You can’t overstate the impact of the Pixies, Frank Black’s indie rock outfit that changed rock music forever. Kurt Cobain namechecked them. Pearl Jam, Soundgarden, the Smashing Pumpkins, and even Radiohead consider this Bostonian band a major influence on their work. And once you get past the overplayed anthem “Where is My Mind?” (think “Fight Club,” “Mr. Robot,” and the “Uncharted 4” trailer), the Pixies catalog is packed with stone cold punk-inflected indie gems. Look no further than “Wave of Mutilation,” the third song on “Doolittle,” their 1989 opus. What began as a song inspired by a story of a Japanese businessman committing suicide by driving his car off a cliff into the ocean has become an anthem for fighting against death itself.

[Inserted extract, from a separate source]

"Ti", "Ge", "Ti", "Pd", "Ti", "Pd", "Ti", "Pd", "Ge", "Ti", "Pd", "Pd", "Pd", "Ti", "Ti", "Ti", "Ti", "Ti", "Ti", "Ti", "Ti", "Ti", "Ti", "Ti", "Ti", "Pd", "Pd", "Pd", "Pd", "Pd", "Pd", "Ti", "Ti", "Ti", "Ti", "Ti", "Ti", "Ti", "Ti", "Ti", "Ti", "Ti", "Ti"], "cartesian_positions_angstrom": [[-2.515, 8.379, -18.246], [-1.994, 5.512, -18.214], [-1.297, 2.685, -18.179], [3.449, 5.603, -18.046], [-7.488, 5.304, -18.059], [-7.758, 8.131, -17.843], [-9.719, 6.391, -16.922], [1.336, 6.454, -16.832], [-3.43, 3.636, -16.749], [-4.946, 9.143, -16.814], [2.094, 3.603, -16.652], [-3.496, 6.746, -16.397], [-0.468, 4.431, -16.418], [-5.911, 6.426, -16.397], [-7.297, 10.074, -16.235], [-1.059, 6.938, -16.17], [-6.159, 3.582, -15.691], [-1.466, 2.476, -15.317], [-7.954, 5.386, -15.344], [-4.426, 4.978, -14.734], [-10.615, 7.457, -14.78], [-7.872, 8.022, -14.727], [3.367, 5.789, -14.566], [-4.99, 8.037, -14.445], [0.709, 5.547, -14.301], [-1.909, 4.736, -13.974], [-3.869, 2.415, -13.966], [-2.522, 7.313, -13.918], [-9.834, 4.965, -13.76], [-6.349, 6.02, -13.476], [2.109, 3.703, -13.416], [-1.753, 2.221, -12.446], [-8.587, 7.194, -12.259], [0.69, 1.486, -12.378], [-4.128, 4.657, -12.257], [-7.97, 10.222, -12.236], [-6.246, 8.33, -12.162], [-0.022, 4.086, -12.131], [-7.923, 4.54, -12.025], [-5.986, 2.974, -11.939], [-10.064, 7.11, -10.112], [-1.998, 1.349, -10.081], [0.023, 5.572, -10.108], [-1.916, 7.089, -10.035], [-3.971, 5.757, -10.037], [-8.009, 11.283, -9.988], [-5.982, 7.156, -9.96], [-8.005, 5.738, -9.908], [-2.004, 2.81, -8.068], [1.983, 2.811, -8.066], [-3.988, 4.263, -8.055], [-0.005, 4.246, -8.034], [-5.981, 2.822, -8.025], [-8.046, 9.886, -7.978], [-5.997, 8.561, -7.974], [-7.986, 4.246, -7.974], [-6.02, 7.095, -6.02], [-2.007, 7.095, -6.02], [-10.033, 7.095, -6.02], [-2.007, 1.419, -6.02], [-8.027, 5.676, -6.02], [-4.013, 5.676, -6.02], [0.0, 0.0, -6.02], [0.0, 5.676, -6.02], [-8.027, 4.257, -4.013], [-4.013, 4.257, -4.013], [-8.027, 9.932, -4.013], [0.0, 4.257, -4.013], [-6.02, 8.514, -4.013], [-6.02, 2.838, -4.013], [2.007, 2.838, -4.013], [-2.007, 2.838, -4.013], [-6.02, 7.095, -2.007], [-2.007, 7.095, -2.007], [-10.033, 7.095, -2.007], [-2.007, 1.419, -2.007], [-8.027, 5.676, -2.007], [-4.013, 5.676, -2.007], [0.0, 0.0, -2.007], [0.0, 5.676, -2.007], [-8.027, 4.257, 0.0], [-4.013, 4.257, 0.0], [-8.027, 9.932, 0.0], [0.0, 4.257, 0.0], [-6.02, 8.514, 0.0], [-6.02, 2.838, 0.0], [2.007, 2.838, 0.0], [-2.007, 2.838, 0.0], [-6.02, 7.095, 2.007], [-2.007, 7.095, 2.007], [-10.033, 7.095, 2.007], [-2.007, 1.419, 2.007], [-8.027, 5.676, 2.007], [-4.013, 5.676, 2.007], [0.0, 0.0, 2.007], [0.0, 5.676, 2.007], [-8.027, 4.257, 4.013], [-4.013, 4.257, 4.013], [-8.027, 9.932, 4.013], [0.0, 4.257, 4.013], [-6.02, 8.514, 4.013], [-6.02, 2.838, 4.013], [2.007, 2.838, 4.013], [-2.007, 2.838, 4.013], [-6.02, 7.095, 6.02], [-2.007, 7.095, 6.02], [-10.033, 7.095, 6.02], [-2.007, 1.419, 6.02], [-8.027, 5.676, 6.02], [-4.013, 5.676, 6.02], [0.0, 0.0, 6.02], [0.0, 5.676, 6.02], [-2.042, 2.944, 7.868], [-0.068, 4.362, 8.065], [-8.06, 10.011, 7.996], [-7.921, 4.223, 8.016], [-10.134, 8.519, 8.051], [-5.944, 2.687, 8.113], [-4.039, 4.334, 8.155], [-5.95, 8.389, 8.272], [-0.713, 6.08, 9.741], [-2.489, 1.554, 9.831], [-7.37, 5.835, 9.904], [3.266, 5.48, 10.128], [-7.979, 8.549, 10.051], [-2.966, 7.025, 10.127], [1.574, 2.051, 10.425], [-2.625, 4.192, 10.532], [-0.023, 4.339, 11.268], [-4.893, 9.714, 11.162], [-5.172, 4.395, 11.011], [-5.256, 7.028, 11.52], [-0.708, 1.896, 11.902], [-0.085, 7.709, 11.864], [-10.938, 5.43, 11.851], [2.451, 4.129, 12.159], [-8.677, 6.744, 12.063], [-2.756, 8.52, 12.22], [-7.131, 8.726, 12.557], [-1.976, 5.918, 12.495], [-6.92, 5.202, 12.908], [-2.423, 3.456, 13.281], [1.473, 2.232, 13.496], [1.8, 6.202, 13.573], [-0.019, 4.244, 14.032], [-5.057, 9.725, 13.866], [-3.94, 6.989, 13.916], [-4.759, 4.45, 13.953], [-0.286, 7.109, 14.482], [-6.355, 7.141, 14.515], [2.52, 4.264, 15.156], [0.221, 0.5, 14.728], [-8.88, 7.188, 15.097], [-7.104, 9.448, 15.322], [-2.148, 5.303, 15.21], [-1.646, 2.308, 15.465], [-2.461, 8.165, 15.46], [-7.276, 5.006, 15.512], [-4.58, 5.882, 16.484], [-5.108, 8.599, 16.654], [1.162, 2.719, 16.574], [-9.936, 5.607, 16.772], [0.715, 5.724, 16.522], [-3.953, 3.113, 16.519], [-1.747, 6.72, 17.562], [-6.45, 3.892, 17.626], [-7.88, 9.419, 17.718], [-7.112, 6.728, 17.518], [-0.471, 0.812, 17.576], [-1.095, 3.864, 17.512], [-8.681, 4.619, 18.876], [-9.403, 7.475, 18.782], [-2.676, 1.807, 18.606], [1.874, 4.627, 18.681], [-3.298, 4.76, 18.59], [-4.01, 7.506, 18.827], [-5.672, 5.549, 19.558], [-6.357, 8.35, 19.716], [0.292, 2.639, 19.569], [-11.008, 5.49, 19.766], [-0.384, 5.532, 19.577], [-4.894, 2.726, 19.489], [-2.587, 6.54, 20.845], [-7.107, 3.493, 20.742], [-8.69, 9.305, 20.701], [-8.045, 6.337, 20.703], [-1.268, 0.76, 20.728], [-1.944, 3.615, 20.683]]}}], "notes_on_the_results": {"notes": ["the chemical potentials given are in the middle of the range that the two crystals allow; the search could add or remove atoms at those, as if from a reservoir, and the interface energy includes what that gained; had the two crystals been their only source, with pure elements left over, the same cells would give about 0.3 J/m², or less if those elements reacted in turn", "at hole barriers under 0.02 eV the Fermi level is inside r²SCAN's own valence band, whose holes may hold the barrier up", "in all of its cells the two crystals have mixed, so the interface isn't abrupt: the barrier there is that of the mixed layer found, and not of the contact's own crystal and face, and the interface energy includes the heat of that reaction, as far as this thin cell and short search let it go"]}, "run_times": ["structure search with the learned potential PET-MAD, 5 runs (139 to 252 atoms): 587 to 848 s each on 16 vCPUs (AMD EPYC).", "r²SCAN relaxation in our DFT code (175 atoms): 2,244 s on 16 vCPUs (Intel Xeon).", "r²SCAN single point in our DFT code (175 atoms): 547 s on 60 vCPUs (AMD EPYC).", "r²SCAN relaxation in our DFT code, 3 runs (188 to 252 atoms): 254 to 2,043 s each on 60 vCPUs (AMD EPYC, Intel Xeon).", "r²SCAN single point in our DFT code, 3 runs (188 to 252 atoms): 139 to 320 s each on 60 vCPUs (AMD EPYC)."]}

“Paranoid Android” – Radiohead

Everyone loves Radiohead. Even those who don’t like Radiohead love Radiohead. They are our go-to when we sleep, haunting our innermost thoughts with deep existential questions about our place in the world and why we never fit in with this technological age. To listen to them is to question ourselves before we implode. Are we even human? “Paranoid Android” may be the greatest distillation of Radiohead’s themes and musical grandeur. In six-and-a-half short minutes, they take us on a “Bohemian Rhapsody”-esque journey through a society consumed by violence, sloganeering, and insanity. “Kicking, squealing Gucci little piggy” indeed.

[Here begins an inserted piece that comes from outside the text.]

[1.150429, 1.758377, 22.631836], [1.086049, 1.73191, 30.895692], [1.12302, 1.661431, 39.071862], [4.082171, 1.208916, 23.756551], [4.024589, 1.063466, 32.01797], [4.069404, 0.988389, 40.174579], [3.809823, 0.833379, 0.308272], [1.867424, 4.798939, 22.744081], [1.741423, 4.618726, 30.871343], [1.781621, 4.542758, 39.038881], [4.654313, 4.07444, 23.779505], [4.679963, 3.950281, 31.993621], [4.71391, 3.881794, 40.165895], [4.786409, 3.769941, 0.327042], [0.866997, 0.478452, 25.24926], [0.85976, 0.376045, 33.444993], [0.925589, 0.295508, 41.606656], [2.032316, 3.328279, 25.277731], [2.084299, 3.229304, 33.486932], [2.117554, 3.148916, 41.655576], [1.138418, 1.777657, 28.046495], [1.154934, 1.71685, 36.218323], [1.230942, 1.589643, 44.412483], [3.997288, 1.182502, 26.591515], [3.987336, 1.051464, 34.863813], [4.080629, 0.987038, 42.990329], [1.751107, 4.614812, 28.048722], [1.821962, 4.565134, 36.203337], [1.873849, 4.458131, 44.379103], [4.582961, 4.02257, 26.616968], [4.654364, 3.899748, 34.848828], [4.690598, 3.82187, 43.003617], [4.99163, 5.518401, 21.233329], [4.900923, 5.313535, 29.428453], [4.949537, 5.240554, 37.622158], [5.007008, 5.146129, 45.759882], [3.688035, 2.457037, 29.384934], [3.724998, 2.387295, 37.580218], [3.767463, 2.286773, 45.719263], [5.801742, 0.082389, 23.272285], [5.724506, -0.000404, 31.444657], [5.770907, -0.075795, 39.608778], [2.820616, 2.935449, 23.257434], [2.883006, 2.841096, 31.444657], [2.919769, 2.765897, 39.616682], [2.908693, 2.799008, -0.019286], [5.718694, 0.053488, 27.328579], [5.746149, -0.033201, 35.533575], [5.820129, -0.136021, 43.666641], [2.85982, 2.895462, 27.325853], [2.904649, 2.808299, 35.533575], [2.94925, 2.709756, 43.690378], [3.034229, 5.464041, 25.161703], [3.008558, 5.369623, 33.44494], [3.076399, 5.282031, 41.607446], [5.565304, 2.605414, 25.206964], [5.638874, 2.513871, 33.418575], [5.670277, 2.424397, 41.574545], [2.744206, 0.414798, 21.218472], [2.747937, 0.318603, 29.442019], [2.800739, 0.246976, 37.622211], [2.814337, 0.160112, 45.827093], [0.139397, 3.178867, 29.462308], [0.170424, 3.102727, 37.648576], [0.21923, 2.972524, 45.834965]]}}, "run_times": ["r²SCAN relaxation of a strained layer in the DFT code, 4 runs (20 atoms): 40 to 103 s each on 16 vCPUs (AMD EPYC, Intel Xeon).", "r²SCAN bands and permittivity of a strained layer in the DFT code, 2 runs (20 atoms): 153 to 254 s each on 16 vCPUs (AMD EPYC, Intel Xeon).", "r²SCAN, HSE06, dielectric-dependent hybrid and spin–orbit levels of a strained layer in the DFT code, 2 runs (20 atoms): 141 to 217 s each on 16 vCPUs (AMD EPYC).", "r²SCAN relaxation of the superlattice (120 atoms): 312 s on 16 vCPUs (Intel Xeon)."]}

“R U Mine” – Arctic Monkeys

The Arctic Monkeys hit the music scene with a back alley pub punch in the early aughts with their debut album “Whatever People Say I Am, That’s What I’m Not” and the hit single “I Bet You Look Good on the Dancefloor.” After their second album, “Favourite Worst Nightmare,” they went into a lull, producing mid-tempo numbers that lost a lot of their mojo. With “R U Mine,” from their 2012 album “A.M.,” they started punching again. Alex Turner’s punk voice, with its distinct British accent, rediscovers its power and dominates the song. That the band crunches the guitars like a hit below the belt makes it all the more potent.


“Rid of Me” – PJ Harvey

Every band on this list is a pretty big band in the history of indie rock. You can’t talk about the history of the genre without touching upon The Smiths or Radiohead. And that history, for the most part, is a real sausage fest. But there are exceptions, and one of the biggest is English singer-songwriter Polly Jean Harvey, whose 1993 album “Rid of Me” with its dark and haunting title track perfected the quiet-loud dynamic of early 90s alt-rock, and went on to inspire Courtney Love to write her own magnum opus, Hole’s “Live Through This.”